Last modified: 2014-11-12 18:31:26 UTC
This is related to bug 51410, but looks like a new form of the old problem introduced by that fix. On mediawikiwiki master queries experience lock-wait-timeout in what looks like an effective deadlock between transactions and co-operative locks. SELECT /* MessageGroupStats::forItemInternal */ GET_LOCK('MessageGroupStats:modify:page-MediaWiki-Vagrant', 1) AS lockstatus; UPDATE /* LinksUpdate::updateLinksTimestamp */ `page` SET page_links_updated = '20140829051059' WHERE page_id = '226112'; The queries are unrelated. The LinksUpdate query is perfectly ok until MessageGroupStats appears. From the database end, it looks like MessageGroupStats get_lock() is called in a loop by a connection which can already have an open transaction with row locks on the page and translate_groupstats tables. When the co-op lock is not acquired quickly, MessageGroupStats transactions bottleneck and queue up, collectively holding many row locks and blocking other queries like LinksUpdate *and whichever MessageGroupStats connection already holds the co-op lock*. We should not be combining transactions and co-operative locking in this manner.
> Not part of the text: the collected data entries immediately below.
optB86b-vdW predicts that NbGe (space group Fm-3m) has a density of states within about 0.2 eV of the Fermi level of 0.776 states/eV per atom, a mean Fermi velocity of 4.664 10⁵ m/s, a shear modulus (Hill average) of 53.12 GPa, a Young's modulus (Hill average) of 142.3 GPa, an elastic constant C11 of 349.5 GPa and an elastic constant C12 of 46.42 GPa.
GGA-PBEsol gives LiC (space group Immm) a volume of 11.4 Å³ per atom. Experiment gives it a volume of 11.99 Å³/atom (diffraction).
LDA (VWN) predicts that orthorhombic palladium disulfide (space group Pbca) has a density of states within about 0.4 eV of the Fermi level of 0.228 states/eV per atom.
HSE gives cubic Sn₂ZrTiO₆ (space group Fm3̄m) (on the lattice of Pb2ZrTiO6) a computed smallest direct gap of 2.705 eV.
GGA-PBEsol predicts that Ga3Al2AsSb4 (space group Cm) (-2% biaxial strain in the (001) plane) has an energy relative to the unstrained cell of 7.309 meV/atom and a mean in-plane stress, positive in tension of -2.112 GPa.
SCAN gives tetragonal Pb₂TiTaO₆ (space group P4/mmm) (+1.6% uniaxial strain along [110], other dimensions held) (remark: doubtful) a largest spin moment on one atom of 0.542 μB.
non-SCC DFTB (tight binding) predicts that hexagonal silica (space group P6₂22) (+1.5% shear strain between [11-20] and [1-100]) has an energy relative to the unstrained cell of 0.508 meV/atom and a shear stress of 0.838 GPa.
GGA-PBEsol gives tetragonal VHfZrNbO₈ (space group I4̄) (at 6 GPa) a volume of 10.3 Å³ per atom.
GGA-PBE gives NiAs-type PtPb a density of states within about 0.2 eV of the Fermi level of 0.520 states/eV per atom and a mean Fermi velocity of 7.503 10⁵ m/s.
r²SCAN predicts that orthorhombic Ca₄Co₆MoO₁₆ (space group Fmm2) has a largest spin moment on one atom of 2.750 μB.
r²SCAN gives orthorhombic zirconium silicate (space group P2₁2₁2) a formation energy of -3.12 eV per atom. Experimentally, ZrSiO4 (phase not stated) has a formation enthalpy of -2022.1 kJ/mol, or -3.493 eV/atom (298 K).
r²SCAN predicts that tetragonal La₂AsN₂ (space group I4/mmm) (at 2 GPa) has a lattice constant a of 3.956 Å, a lattice constant c of 13.51 Å, a density of 5.979 g/cm³, a mean distance to the nearest neighbour of 2.591 Å and a mean distance from the La site to its 4 nearest neighbours of 2.367 Å.
DFT-LDA predicts that PbGe2 (space group P-3m1) (on the lattice of SnGe2) has a density of states within about 0.2 eV of the Fermi level of 0.086 states/eV per atom.
GGA-PBE gives rhombohedral tetranickel nitride (space group R3̄m) a density of states within about 0.2 eV of the Fermi level of 1.359 states/eV per atom, a spin polarisation near the Fermi level of -52.93 %, a largest spin moment on one atom of 0.658 μB and an energy relative to the P-43m structure of 94.89 meV/atom.
MACE-MPA-0 (machine-learned potential) gives cubic PdRh₂O₄ (space group Fd3̄m) (remark: without LO-TO splitting) a highest zone-center phonon of 454 cm⁻¹.
rev-vdW-DF2 gives WReSe4 (space group P-6m2) (at 6 GPa) a density of states within about 0.2 eV of the Fermi level of 0.499 states/eV per atom.
r²SCAN gives Fe3Sn (space group P63/mmc) (spins alternating (0001) planes) (remark: doubtful: it includes the strain energy of another functional's geometry) an energy relative to the ferromagnetic start of 267.8 meV per Fe atom.
GGA-PBE predicts that CsCl-type PdTi has a volume of 16.0 Å³ per atom. Experimentally, it has a volume of 16.08 Å³/atom (diffraction).
revPBE+D3(BJ) predicts that rhombohedral InGa₂AlO₆ (space group R3) has a hole mass (harmonic mean over directions) of 1.696 m_e.
MACE-MPA-0 (machine-learned potential) predicts that rhombohedral In₄P₂AsSb (space group R3m) has a volume of 29.6 Å³ per atom.
WC predicts that rock-salt indium nitride (on the lattice of HfN) has a shear modulus (Hill average) of 146.8 GPa, a Young's modulus (Hill average) of 374.8 GPa, an elastic constant C11 of 486.8 GPa, an elastic constant C12 of 175.5 GPa and an elastic constant C44 of 141.2 GPa.
GGA-PBE predicts that MoVS4 (space group P-6m2) has a magnetic moment of 0.13 μB per atom.
PET-MAD-S 1.6 (machine-learned potential) predicts that trigonal InAl₃B₂N₆ (space group P3m1) has a bulk modulus of 209 GPa.
MACE-MPA-0 (machine-learned potential) gives Cr6RuIrN2 (space group P4/mmm) (+1% biaxial strain in the (001) plane) an energy relative to the unstrained cell of 3.112 meV/atom and a mean in-plane stress, positive in tension of 4.457 GPa.
r²SCAN+rVV10 predicts that HfRuN2 (space group P3m1) (on the lattice of HfNbN2) has a mean Fermi velocity of 2.232 10⁵ m/s.
GGA-PBEsol gives monoclinic CdZn₃S₄ (space group Pm) (-2.4% biaxial strain in the (100) plane, other dimensions held) (remark: without LO-TO splitting) a highest zone-center phonon of 363 cm⁻¹.
GGA-PBEsol predicts that NiSi2 (space group I4/mcm) (+1.6% biaxial strain in the (001) plane) has a strain normal to the (001) plane of -0.884 %.
GGA-PBEsol predicts that CsLi2Sb (space group Fm-3m) has a computed band gap of 0.73 eV.
HSE06@PBE predicts that monoclinic Mo₄S₃Se₄Te (space group Pm) (-0.5% uniaxial strain along [010]) has a computed band gap of 1.01 eV.
DFT-LDA gives cubic thallium monoselenide (space group Fm3̄m) (remark: doubtful) an energy relative to the I4/mcm structure of -34.32 meV/atom.
r²SCAN predicts that rhombohedral MgZnO₂ (space group R3̄m) has a lowest optical phonon at the zone centre (negative if imaginary) of 167.2 cm⁻¹ and a mean electronic relative permittivity of 3.708.
PBE0 gives HgZnTe2 (space group P3m1) a computed band gap of 1.49 eV.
First-principles data

amorphous Hf<sub>0.76</sub>Y<sub>0.18</sub>La<sub>0.06</sub>O<sub>x</sub>N<sub>y</sub> (N/(N+O) = 0.24) / r2SCAN+rVV10 (remark: a learned potential made the glass; this method failed its lab check; its conductivities tend to be low) / harmonic (Allen-Feldman) thermal conductivity at 100 K: 0.413 W/m-K / harmonic (Allen-Feldman) thermal conductivity at 150 K: 0.555 W/m-K / harmonic (Allen-Feldman) thermal conductivity at 200 K: 0.661 W/m-K / harmonic (Allen-Feldman) thermal conductivity at 250 K: 0.737 W/m-K / harmonic (Allen-Feldman) thermal conductivity at 400 K: 0.858 W/m-K / harmonic (Allen-Feldman) thermal conductivity at 500 K: 0.895 W/m-K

Some of this code runs in autocommit mode by runners but other times it still happens in a big transaction. I've mentioned that all of this needs to be move to the job queue. A quick work around would be to not use GET_LOCK for web requests or to use some MW transaction hook to push this all post-COMMIT for web requests.
Change 157040 had a related patch set uploaded by Aaron Schulz: Avoid GET_LOCK in non-autocommit mode https://gerrit.wikimedia.org/r/157040
A bit off topic, sorry... (In reply to Aaron Schulz from comment #1) > I've mentioned that all of this needs to > be move to the job queue. Using the job queue however can be disruptive sometimes when it gets in the way of editing, as I think bug 69669 may show (panic for some minutes while a translation-admin-related action was being completed). It would be nice to have a write-up of what should be moved to the job queue, but also of what actions should be high priority in the job queue.
(In reply to Nemo from comment #3) > A bit off topic, sorry... > > (In reply to Aaron Schulz from comment #1) > > I've mentioned that all of this needs to > > be move to the job queue. > > Using the job queue however can be disruptive sometimes when it gets in the > way of editing, as I think bug 69669 may show (panic for some minutes while > a translation-admin-related action was being completed). It would be nice to > have a write-up of what should be moved to the job queue, but also of what > actions should be high priority in the job queue. If the problem is responsiveness, then it can always go into a small dedicated job loop in jobrunner.conf.erb.
Change 157040 merged by jenkins-bot: Avoid GET_LOCK in non-autocommit mode https://gerrit.wikimedia.org/r/157040
All patches mentioned in this report were merged or abandoned - is there more work left to do here (if yes: please reset the bug report status to NEW or ASSIGNED), or can you close this ticket as RESOLVED FIXED?